> [Extracted text]:
Severo Fernández Alonso Caballero (1849-1925) was President of his country, Bolivia, from 1896 to 1899. He is best remembered as the last president of the 15-year period of Conservative Party hegemony (1884-99).

Like Baptista, Fernández was a more conciliatory and legalist breed of Conservative. Perhaps for that reason, it was his fate to preside over the collapse of Conservative Party rule and its lose of power in the aftermath of the 1899 Civil War against the Liberals. A disgruntled Liberal Party was by then fed up with many years of Conservative dominance, often sustained by electoral fraud. Led by a new, combative leader -- the former military hero (War of the Pacific) José Manuel Pando -- the Liberals' calls for anti-government rebellions had become more strident since 1894, but they were always neutralized by a loyal military establishment. All of this changed radically with the emergence of a new, and very polarizing, "wedge" issue: the simmering displeasure in Sucre and Potosi regarding the de-facto takeover by the city of La Paz as seat of the Bolivian government, dating since the days of Marshall Santa Cruz (1829-39). The regional conflict also had much to do with the emergence of a new tin-mining elite based in La Paz and Oruro to the detriment of the old silver-mining establishment operating out of Sucre and Potosi, as symbolized by Conservative leaders such as Arce and Pacheco (both silver tycoons). To add fuel to the fire, the Liberals called for a federal descentralization of power, thus garnering further support from outlying regions of the country.

Civil War (often called the "Federal Revolution") exploded when Chuquisaca and Potosi parliamentarians in Sucre passed a "Law of Confinement," which ordered the President to reside in Sucre and issue decrees from it, rather than from La Paz. For their part, La Paz-Oruro-Cochabamba lawmakers associated with Pando's Liberal Party introduced a long-coming motion calling for the official transfer of the seat of Government to La Paz, legalizing what had in fact been customary law for decades. When this motion was prevented from being voted on by the Conservatives, the Liberal congressmen left Sucre and established themselves permanently in La Paz. At this point President Fernández himself led an army to La Paz, in order to "restore order." The ensuing bloodbath culminated in the crushing defeat of the Conservatives at the hands of General Pando, who emerged triumphant from the Battle of the Second Crucero, even taking President Fernández prisoner. Subsequently, Fernández was allowed to go to exile in Chile, but returned to Bolivia in his declining years, where he died in 1925.

> [Exercise]:
Use the text on Severo Fernández Alonso Caballero to answer these questions.
(a) During which years was he President of Bolivia?
(b) What did the "Law of Confinement" order the President to do?
(c) In which battle did General Pando emerge triumphant?

> [Available data]:

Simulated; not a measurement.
{"formula": "K4NaNp3O12", "space_group": "Im-3m", "property": "relaxed structure and formation energy", "method": {"name": "r²SCAN", "program": "dft", "known_error": "On compounds of Pa to Cm in our tests, with or without rVV10, it missed over 50 measured formation enthalpies by 0.07 to 0.08 eV per atom and 147 volumes by 2.2% on average."}, "notes": ["A learned potential took the relaxation's first steps, and DFT finished it. No distortion of lower symmetry was looked for, except any that an order of spins or orbitals brings, so the crystal may be unstable against one.", "The values with spin–orbit coupling rest on a further run, with no atom moved and the spins started along c. All the others leave it out. With Pa to Cm we haven't tested the coupling's effect on the formation energy against measurement, and it can differ much between functionals and between programs.", "The hull is built from a list of measured and predicted phases of these elements, in the same method. Most of those were relaxed by a learned potential and then loosely by DFT, which in a few left the potential's cell as it was.", "In our tests the cohesive energies of Th to Cm missed by up to 1 eV per atom.", "A label such as O1 counts that element's sites, in the structure's order.", "The formation energy is relative to bcc K, bcc Na, α-Np and O₂ molecules.", "Our list of phases has no other structure of this formula, so none was compared.", "A partly filled 5f shell has several states in r²SCAN, and a calculation can end in one that is up to 0.1 eV per atom above the lowest, with another gap and another ranking of the magnetic orders.", "The moments on neptunium are the spins alone, without the orbital moment, which opposes the spin and is usually as large or larger. The real moments on neptunium, and their order, may be quite different, or they may vanish.", "Neptunium has no stable isotope, so this crystal is radioactive.", "With spin–orbit coupling a gap in r²SCAN is usually too narrow, so it needn't be nearer the real one than the gap without.", "r²SCAN can choose the wrong magnetic order, or give one to a crystal that really has none."], "caution": "Some of these results are doubtful; see the notes after them.", "values": {"formation_energy_eV_per_atom": -2.72, "energy_above_hull_meV_per_atom": 0, "cohesive_energy_eV_per_atom": 5.3, "band_gap_eV": 0.49, "density_g_per_cm3": 5.74, "volume_Å3_per_atom": 15.67, "magnetic_order": "antiferromagnetic", "kind_of_order_is_decided_in_this_method": true, "net_moment_μB_per_formula_unit": 0.0, "formation_energy_with_spin_orbit_eV_per_atom": -2.759, "band_gap_with_spin_orbit_eV": 0.34, "dimensions_of_bonding": 3, "is_polar": false, "nearest_neighbours_Å": {"Np–O": 1.87, "Na–O": 2.41, "K–O": 3.03}, "neighbours": {"K": "12 O (6 at 3.03 and 6 at 3.04 Å) [KO₁₂ cuboctahedron]", "Na": "6 O at 2.41 Å [NaO₆ octahedron]", "Np": "6 O (2 at 1.87 and 4 at 2.14 Å, the nearest two 180° apart) [NpO₆ octahedron, uneven bonds]", "O1": "2 Np at 2.14 Å (180° apart) and 4 K at 3.03 Å", "O2": "1 Np at 1.87 Å, 1 Na at 2.41 Å and 4 K at 3.04 Å"}, "shortest_distances_of_other_pairs_Å": {"K–Na": 3.71, "K–Np": 3.71}, "lowest_mixture_of_other_formulas": [{"formula": "K2NpO4", "space_group": "I4/mmm", "share_of_atoms": 0.525, "formation_energy_eV_per_atom": -2.722, "structure_is_from": "the Materials Project"}, {"formula": "K2Np2O7", "space_group": "Imma", "share_of_atoms": 0.275, "formation_energy_eV_per_atom": -2.895, "structure_is_from": "Alexandria"}, {"formula": "Na2NpO4", "space_group": "Pbam", "share_of_atoms": 0.175, "formation_energy_eV_per_atom": -2.678, "structure_is_by_analogy": true}, {"formula": "O2", "space_group": "C2/m", "share_of_atoms": 0.025, "formation_energy_eV_per_atom": -0.028, "structure_is_from": "the Materials Project"}], "energy_above_that_mixture_meV_per_atom": -25}, "structure": {"cell": {"a": 8.557}, "sites": [["K", "8c", 0.25, 0.25, 0.25], ["Na", "2a", 0, 0, 0], ["Np", "6b", 0, 0.5, 0.5], ["O", "12d", 0.25, 0, 0.5], ["O", "12e", 0.2814, 0, 0]], "relaxed_in": "r²SCAN", "before_relaxation": {"source": "a calculated one from the Alexandria database", "space_group": "Im-3m", "cell": {"a": 8.638}, "sites": [["K", "8c", 0.25, 0.25, 0.25], ["Na", "2a", 0, 0, 0], ["Np", "6b", 0, 0.5, 0.5], ["O", "12d", 0.25, 0, 0.5], ["O", "12e", 0.2811, 0, 0]]}}, "notes_on_the_results": {"notes": ["Through its 6 O, Na shares corners with 6 Np. Through its 6 O, Np shares corners with 2 Na and 4 Np (Np–O–Np 180°). That count leaves out K.", "The relaxed crystal is itself among the listed phases, one from Alexandria.", "The starting structure's symmetry leaves electrons in a partly filled degenerate level, so strains that split it were tried too, and led to this state.", "Spin–orbit coupling, which the search of orders leaves out, splits an f shell's levels by itself, so the real crystal may gain nothing by distorting.", "A distortion to a lower symmetry shifts atoms by up to 0.06 Å, which is averaged out in the structure that is given. Before that averaging, 1/3 of Np has 6 O (2 at 1.87 and 4 at 2.08 Å) and 2/3 has 6 O (2 at 1.87, 2 at 2.14 and 2 at 2.20 Å).", "Whether the band gap is direct is left open, since the calculated cell is nearly 4 copies of a smaller one, whose bands it folds together. r²SCAN puts the filled 5f levels of neptunium too high and the empty ones too low, so the real gap may be much wider than r²SCAN's, as it was by 1.5 to 2 eV in our tests of three dioxides.", "Spin–orbit coupling changes the gap by at most a third, and on average narrows the direct gaps by under a third of the least one, so the bands are taken not to be inverted by it."]}, "run_times": {"relaxation_and_ground_state": ["The learned potential PET-OMat, first guess at the structure, which DFT may not use (20 atoms): 6 s on 4 vCPUs (Intel Xeon).", "r²SCAN single point, 14 runs (20 atoms): from 10 s (5×5×5 k-mesh, light settings) to 52 s (4×4×4 k-mesh, spin-polarised, light settings) on 4 vCPUs, summing to 7.7 min.", "r²SCAN single point, 28 runs (spin-polarised): from 12 s (20 atoms, 3×3×3 k-mesh) to 2.4 min (40 atoms, 54 k-points, light settings) on 16 vCPUs, summing to 21 min.", "r²SCAN relaxation, 2 runs (20 atoms, 5×5×5 k-mesh, spin-polarised): 23 s (4 steps) and 2.1 min (10 steps) on 16 vCPUs.", "r²SCAN single point with band energies, 3 runs (20 atoms, spin-polarised): from 27 s (32 k-points, bands at 15 k-points) to 42 s (5×5×5 k-mesh, bands at 97 k-points) on 16 vCPUs (Intel Xeon), summing to 97 s.", "r²SCAN+SOC single point with band energies, 2 runs (20 atoms, 32 k-points): 99 s (bands at 15 k-points) and 4.0 min (with a search for the band edges over many further k-points) on 16 vCPUs.", "Together these used 8.7 vCPU-hours."]}}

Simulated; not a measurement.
{"formula": "Ba2AgPuO6", "space_group": "I4/m", "property": "phonon spectrum", "method": {"name": "harmonic phonons by finite displacements in r²SCAN", "program": "Our DFT code for the forces and phonopy 4.13 for the interpolation, with our own scripts for the force constants and sums", "known_error": "In our tests of r²SCAN, 11 of 136 crystals with a measured structure had an imaginary mode, and in 7 crystals whose lowest mode was at 20i to 73i cm⁻¹, VASP's lay within 9 cm⁻¹ of it."}, "notes": ["The LO–TO splitting is from Born charges and ε∞ found by perturbation theory in our DFT code with PBEsol+U, on the crystal as relaxed in PBEsol+U, with a U of 4 eV on Pu, so the longitudinal modes and the highest frequency are less sure than the rest.", "The zone's boundary is listed only where a wave doubles the cell.", "A negative frequency is an imaginary one.", "Wavevectors q are in the reciprocal axes of the conventional cell.", "The vibrations are calculated without spin–orbit coupling, which can shift them with such heavy atoms.", "We haven't tested the vibrations of any compound of Np, Pu, Am or Cm against measurement.", "The remaining notes are on the crystal's structure and ground state.", "A partly filled 5f shell has several states in r²SCAN, and a calculation can end in one that is up to 0.1 eV per atom above the lowest, with another gap and another ranking of the magnetic orders.", "r²SCAN puts the filled 5f levels of plutonium too high and the empty ones too low, so the real gap may be much wider than r²SCAN's, as it was by 1.5 to 2 eV in our tests of three dioxides.", "With spin–orbit coupling a gap in r²SCAN is usually too narrow, so it needn't be nearer the real one than the gap without.", "r²SCAN can choose the wrong magnetic order, or give one to a crystal that really has none."], "caution": "Some of these results are doubtful; see the notes after them.", "structure": {"cell": {"a": 6.03, "c": 8.778}, "sites": [["Ag", "2a", 0, 0, 0], ["Ba", "4d", 0, 0.5, 0.25], ["Pu", "2b", 0, 0, 0.5], ["O", "4e", 0, 0, 0.2704], ["O", "8h", 0.2169, 0.3255, 0]], "relaxed_in": "r²SCAN", "starting_structure": "a calculated one, made by putting other elements into a structure from the Materials Project or the Crystallography Open Database and relaxing it with the learned potential PET-OMat"}, "values": {"has_imaginary_modes": true, "most_imaginary_frequency_cm-1": -21, "most_imaginary_at": "q = (1/8, 1/8, 0)", "highest_frequency_cm-1": 643, "optical_frequencies_at_gamma_cm-1": [9, 9, 91, 91, 102, 106, 106, 109, 119, 119, 130, 168, 249, 249, 286, 292, 292, 303, 328, 328, 331, 357, 359, 561, 561, 565, 642], "frequencies_at_zone_boundary_cm-1": {"q = (1/2, 1/2, 0)": [18, 55, 66, 70, 77, 83, 88, 90, 92, 102, 129, 138, 140, 143, 147, 263, 268, 275, 305, 305, 307, 308, 328, 346, 370, 499, 563, 568, 589, 624], "q = (1/2, 0, 1/2)": [42, 45, 53, 55, 76, 80, 97, 98, 107, 114, 115, 121, 122, 130, 165, 249, 255, 279, 288, 301, 316, 320, 338, 362, 439, 443, 516, 523, 626, 639], "q = (0, 0, 1)": [50, 50, 58, 58, 76, 81, 81, 94, 97, 129, 129, 133, 133, 135, 155, 252, 252, 278, 301, 301, 307, 307, 332, 343, 398, 508, 559, 559, 581, 624]}, "dispersion_cm-1": {"(ζ, 0, 0)": {"ζ = 0": [0, 0, 0, 9, 9, 91, 102, 104, 106, 106, 109, 119, 130, 137, 168, 249, 251, 286, 292, 303, 305, 328, 328, 331, 357, 359, 561, 565, 598, 642], "ζ = 1/12*": [-11, 8, 19, 19, 23, 91, 100, 103, 104, 106, 110, 118, 130, 137, 168, 249, 251, 285, 290, 303, 306, 327, 330, 332, 361, 361, 560, 565, 599, 642], "ζ = 1/2*": [41, 44, 59, 62, 72, 84, 88, 96, 100, 113, 114, 117, 133, 137, 165, 252, 258, 277, 292, 304, 311, 318, 341, 356, 414, 442, 521, 568, 604, 638], "ζ = 1": [50, 50, 58, 58, 76, 81, 81, 94, 97, 129, 129, 133, 133, 135, 155, 252, 252, 278, 301, 301, 307, 307, 332, 343, 398, 508, 559, 559, 581, 624]}, "(ζ, ζ, 0)": {"ζ = 0": [0, 0, 0, 9, 9, 91, 102, 104, 106, 106, 109, 119, 130, 137, 168, 249, 251, 286, 292, 303, 305, 328, 328, 331, 357, 359, 561, 565, 598, 642], "ζ = 1/12*": [-13, 14, 24, 25, 31, 90, 100, 102, 103, 105, 111, 122, 131, 135, 168, 250, 251, 284, 292, 303, 304, 327, 332, 333, 357, 370, 562, 565, 596, 643], "ζ = 1/4*": [9, 41, 50, 69, 71, 81, 91, 92, 98, 101, 119, 122, 131, 136, 165, 254, 260, 278, 294, 303, 313, 321, 327, 352, 352, 443, 563, 564, 584, 641], "ζ = 1/2": [18, 55, 66, 70, 77, 83, 88, 90, 92, 102, 129, 138, 140, 143, 147, 263, 268, 275, 305, 305, 307, 308, 328, 346, 370, 499, 563, 568, 589, 624]}, "(0, 0, ζ)": {"ζ = 0": [0, 0, 0, 9, 9, 91, 91, 102, 106, 106, 112, 119, 119, 150, 168, 249, 249, 286, 292, 292, 320, 328, 328, 331, 357, 359, 561, 561, 592, 642], "ζ = 1/12*": [-7, -7, 13, 18, 18, 91, 91, 102, 106, 106, 112, 119, 119, 149, 168, 249, 249, 286, 292, 292, 320, 328, 328, 331, 357, 363, 561, 561, 592, 642], "ζ = 1/2*": [35, 35, 53, 53, 72, 88, 88, 90, 109, 109, 110, 128, 129, 129, 164, 249, 249, 278, 294, 294, 321, 321, 329, 334, 379, 443, 560, 560, 577, 642], "ζ = 1": [50, 50, 58, 58, 76, 81, 81, 94, 97, 129, 129, 133, 133, 135, 155, 252, 252, 278, 301, 301, 307, 307, 332, 343, 398, 508, 559, 559, 581, 624]}}, "density_of_states": {"bin_width_cm-1": 40, "percent_of_modes": [2, 16, 18, 12, 2, 0, 10, 12, 7, 2, 2, 2, 0, 4, 4, 4, 1], "percent_imaginary": "<0.1"}, "mean_frequency_cm-1": null, "zero_point_energy_meV_per_atom": null, "vibrational_entropy_J_per_K_mol_atoms": null, "isochoric_heat_capacity_J_per_K_mol_atoms": null}, "ground_state": {"method": "r²SCAN", "program": "our DFT code", "energy_above_hull_meV_per_atom": 0, "magnetic_order": "antiferromagnetic"}, "notes_on_the_results": {"notes": ["The force constants are from frozen waves at 4 distinct wavevectors, on a superlattice that is at least 12 Å across. One more wave was calculated, where the interpolation was imaginary.", "There are imaginary modes at 1 of the 5 wavevectors that were calculated. The lowest calculated mode is 21i cm⁻¹ at q = (1/8, 1/8, 0). It has 50% of its kinetic energy on O, 32% on Ba and 12% on Pu. O moves furthest. So the crystal would probably distort at 0 K, unless zero-point motion prevents it. Heat can make such a structure stable, which harmonic phonons can't show.", "The optical frequencies at Γ are without the shift of the longitudinal modes, which takes none above the highest.", "The sums over the modes don't count as values, since they need every mode to be real. With every imaginary mode taken as a real one of the same size, the sums over the zone give a mean frequency of 243 cm⁻¹, a zero-point energy of 45.3 meV per atom, and at 298 K an entropy of 30.4 and a heat capacity of 21.5 J/(K·mol of atoms). The lowest gap in the spectrum runs from 169 to 248 cm⁻¹.", "The forces are those of its calculated antiferromagnetic order at 0 K.", "The dispersion's lines are in the reciprocal axes of the conventional cell, and run from Γ up to the wave that doubles the primitive cell. A point with * is interpolated, which is least sure for the lowest branches, and can make a real mode imaginary. At ζ = 0 the longitudinal modes have their shift for that direction. Here the interpolation may well make the lowest modes too soft.", "The remaining notes are on the crystal's structure and ground state.", "The ground state's moments on plutonium are the spins alone, without the orbital moments that spin–orbit coupling brings. The real moments on plutonium, and their order, may be quite different, or they may vanish."]}, "run_times": {"this_property": ["Our DFT code, r²SCAN single point, 56 runs (spin-polarised): from 31 s (20 atoms, 108 k-points) to 98 min (160 atoms, 12 k-points) on 16 vCPUs, summing to 13 h.", "Our DFT code, PBEsol+U single point, 4 runs (20 atoms, 36 k-points, spin-polarised): from 32 s (light settings) to 41 s on 4 vCPUs (Intel Xeon), summing to 2.3 min.", "Our DFT code, PBEsol+U single point, 2 runs (20 atoms, spin-polarised): 29 s (150 k-points) and 49 s (256 k-points) on 16 vCPUs (Intel Xeon).", "Our DFT code, PBEsol+U search for the lowest filling of the orbitals, 2 runs (20 atoms, 8 k-points, spin-polarised, light settings): 19 to 65 s each on 4 vCPUs (Intel Xeon).", "Our DFT code, PBEsol+U relaxation, 2 runs (20 atoms, spin-polarised): 46 s (64 k-points, 3 steps) and 66 s (36 k-points, 8 steps) on 16 vCPUs (Intel Xeon).", "Our DFT code, PBEsol+U single point with band energies, 2 runs (20 atoms, 150 k-points, spin-polarised): 26 s (bands at 23 k-points) and 54 s (bands at 85 k-points) on 16 vCPUs (Intel Xeon).", "Our DFT code, PBEsol+U DFPT permittivity and Born charges with their ground state (20 atoms, 72 k-points, 144-point k-mesh for the field's response in a reduced basis, spin-polarised): 5.9 min on 16 vCPUs (Intel Xeon).", "Our DFT code, PBEsol+U DFPT permittivity and Born charges with their ground state (20 atoms, 288 k-points, 1,960-point k-mesh for the field's response in a reduced basis, spin-polarised): 18 min on 32 vCPUs (Intel Xeon).", "phonopy, phonon spectrum and thermal properties from given force constants (10 atoms): 4 s on 4 vCPUs (Intel Xeon).", "phonopy, phonon density of states from given force constants (10 atoms): 4 s on 4 vCPUs (AMD EPYC).", "phonopy, phonon dispersion from given force constants (10 atoms): 2 s on 4 vCPUs (AMD EPYC).", "Together these used 220 vCPU-hours."]}}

> [Solution to this task]:
(a) He was President of Bolivia from 1896 to 1899.
(b) It ordered the President to reside in Sucre and issue decrees from it, rather than from La Paz.
(c) General Pando emerged triumphant from the Battle of the Second Crucero.